I succeeded to bisect down the regressing commit found in kernel-5.18.0-rc2:

b39181f7c690 (refs/bisect/bad) ftrace: Add FTRACE_MCOUNT_MAX_OFFSET to avoid adding weak function

This at a glance does not relate to drm/kms code.

The attached patch effectively reverts the commit for 32bit.
This fixed the problem on kernel-5.18.0, but not enough for kernel-6.4.3 .
Comment 6 Taketo Kabe 2023-07-13 13:05:22 UTC
Created attachment 304626 [details]
check and return if vblank->worker was null in drm_vblank_flush_worker

Attached patch sort of fixes the problem; it does not panic and
KMS console works, but printk is triggered 4 times on radeon.ko load and
when VGA connector is plugged in.

I am sort of at loss now; I need advice from people which knows better.
Comment 7 Bagas Sanjaya 2023-07-14 02:40:13 UTC
Can you also file report on freedesktop gitlab [1]?

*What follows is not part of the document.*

With DFT-r2SCAN, we obtain for FePd2Cu2Be5 (space group P4/mmm, #123) a magnetic moment of 0.00 μB per atom. With DFT-r2SCAN, we obtain for NaLiTe (space group Pnma, #62) a shear modulus of 17 GPa and a Young's modulus of 42 GPa. Calculations on LiB (space group P63/mmc, #194) with DFT-r2SCAN yield a volume of 10.9 Å³ per atom. Calculations on YNiIn2 (space group Cmcm, #63) with DFT-r2SCAN yield a bulk modulus of 89 GPa. With DFT-r2SCAN, we obtain for Os4Be2Si3 (space group Amm2, #38) a magnetic moment of 0.00 μB per atom. With DFT-r2SCAN, we obtain for CsLaRu2O7 (space group P4/mmm) a density of 6.00 g/cm³ and a cohesive energy of 5.23 eV/atom. With DFT-PBE, we obtain for NaFe2F5 (space group P21/m, #11) a magnetic moment of 0.00 μB per atom. With DFT-r2SCAN, we obtain for CuAuSn2 (space group P-3m1, #164) a density of 10.00 g/cm³, an energy above competing phases of -14 meV/atom, a cohesive energy of 3.54 eV/atom and a states at Fermi level of 0.32 per eV per atom. Calculations on MnCuP (space group P42/mmc, #131) with r²SCAN+rVV10 yield a formation energy of -0.37 eV per atom. With DFT-r2SCAN, we obtain for TiNbO2 (space group P4mm) a magnetic moment of 0.05 μB per atom. Calculations on LaTiTaO6 (space group P312, #149) with DFT-PBE yield a formation energy of -3.18 eV per atom. Calculations on Mg4O(SO4)3 (space group I-43m) with DFT-PBE yield a formation energy of -1.88 eV per atom. With DFT-r2SCAN, we obtain for CoNi4Zn2Al3 (space group P4/mmm, #123) a volume of 11.6 Å³ per atom. With DFT-r2SCAN, we obtain for Sr4Ni2O3(AsO4)2 (space group R-3m, #166) a magnetic moment of 0.00 μB per atom. With r²SCAN+U, we obtain for Rb4Cr2I7Br2 (space group Pm, #6) a density of 3.71 g/cm³ and an energy above competing phases of 48 meV/atom. With DFT-PBE, we obtain for LiB6S3 (space group R-3, #148) a formation energy of -0.41 eV per atom. Calculations on CsAuSe3 (space group C2/c, #15) with r²SCAN+rVV10 yield a magnetic moment of 0.00 μB per atom. Calculations on Zr2Te3I4 (space group Cm, #8) with r²SCAN+D4 yield a magnetic moment of 0.00 μB per atom. Calculations on Sm2Th3O9 (space group I-4m2) with DFT-r2SCAN yield a density of 8.73 g/cm³ and an energy above competing phases of 62 meV/atom. Calculations on double perovskite Ba2PrTaO6 (space group C2/m, #12) with DFT-r2SCAN yield a density of 7.17 g/cm³ and an energy above competing phases of -39 meV/atom. With DFT-r2SCAN, we obtain for Mn2C (space group P-3m1) a largest atomic moment of 2.52 μB, a magnetisation of 1.90 T, a size of the spin polarisation at Fermi level of 32 % and a lead of parallel spins over the best other order of 19 meV per magnetic atom. Calculations on Li2HfI6 (space group P312, #149) with DFT-HSE06 yield a computed band gap of 2.80 eV. Calculations on UCo2Ga2 (space group I4/mmm, #139) with DFT-r2SCAN yield a largest atomic moment of 2.50 μB, a magnetisation of 0.20 T and a size of the spin polarisation at Fermi level of 31 %. Calculations on Ti2VH6 (space group I4/mmm, #139) with DFT-r2SCAN yield a volume of 6.9 Å³ per atom.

[1]: https://gitlab.freedesktop.org/drm/amd/-/issues
Comment 8 Bagas Sanjaya 2023-07-14 02:43:36 UTC
(In reply to Bagas Sanjaya from comment #7)
> Can you also file report on freedesktop gitlab [1]?
> 
> [1]: https://gitlab.freedesktop.org/drm/amd/-/issues

Oops, I don't see your gitlab issue link on the TS. Sorry for inconvenience.
Comment 9 Taketo Kabe 2023-07-14 06:45:17 UTC
regressions@leemhuis.info sed in <55a3bbb1-5b3c-f454-b529-8ee9944cc67c@leemhuis.
info>

>> That being said: That commit is not in 5.18, as Steve noticed:
>>
>> >> #regzbot introduced: b39181f7c6907d
>> https://bugzilla.kernel.org/show_bug.c
gi?id=217669
>> >> #regzbot title: FTRACE_MCOUNT_MAX_OFFSET causes kernel NULL pointer
>> derefe
rence and virtual console (tty1) freeze
>> > That commit was added in 5.19.
>> >
>> > So I'm confused about why it's mentioned. Was it backported?
>>
>> Taketo Kabe, could you please help to clean this confusion up? Did you
>> mean 5.19 in https://bugzilla.kernel.org/show_bug.cgi?id=217669#c5 ? And
>> BTW: did you really use a vanilla kernel for your bisection?

Reporter Me:
I bisected using freedesktop.org kernel tree, which git commit ID is
in sync with kernel.org
but version number in ./Makefile could be slighty behind.

Patch in
https://bugzilla.kernel.org/show_bug.cgi?id=217669#c4
fixed the problem in freedesktop.org kernel 5.18.0-rc2 .
This may explain that in kernel.org tree, the said commit is in kernel-5.19.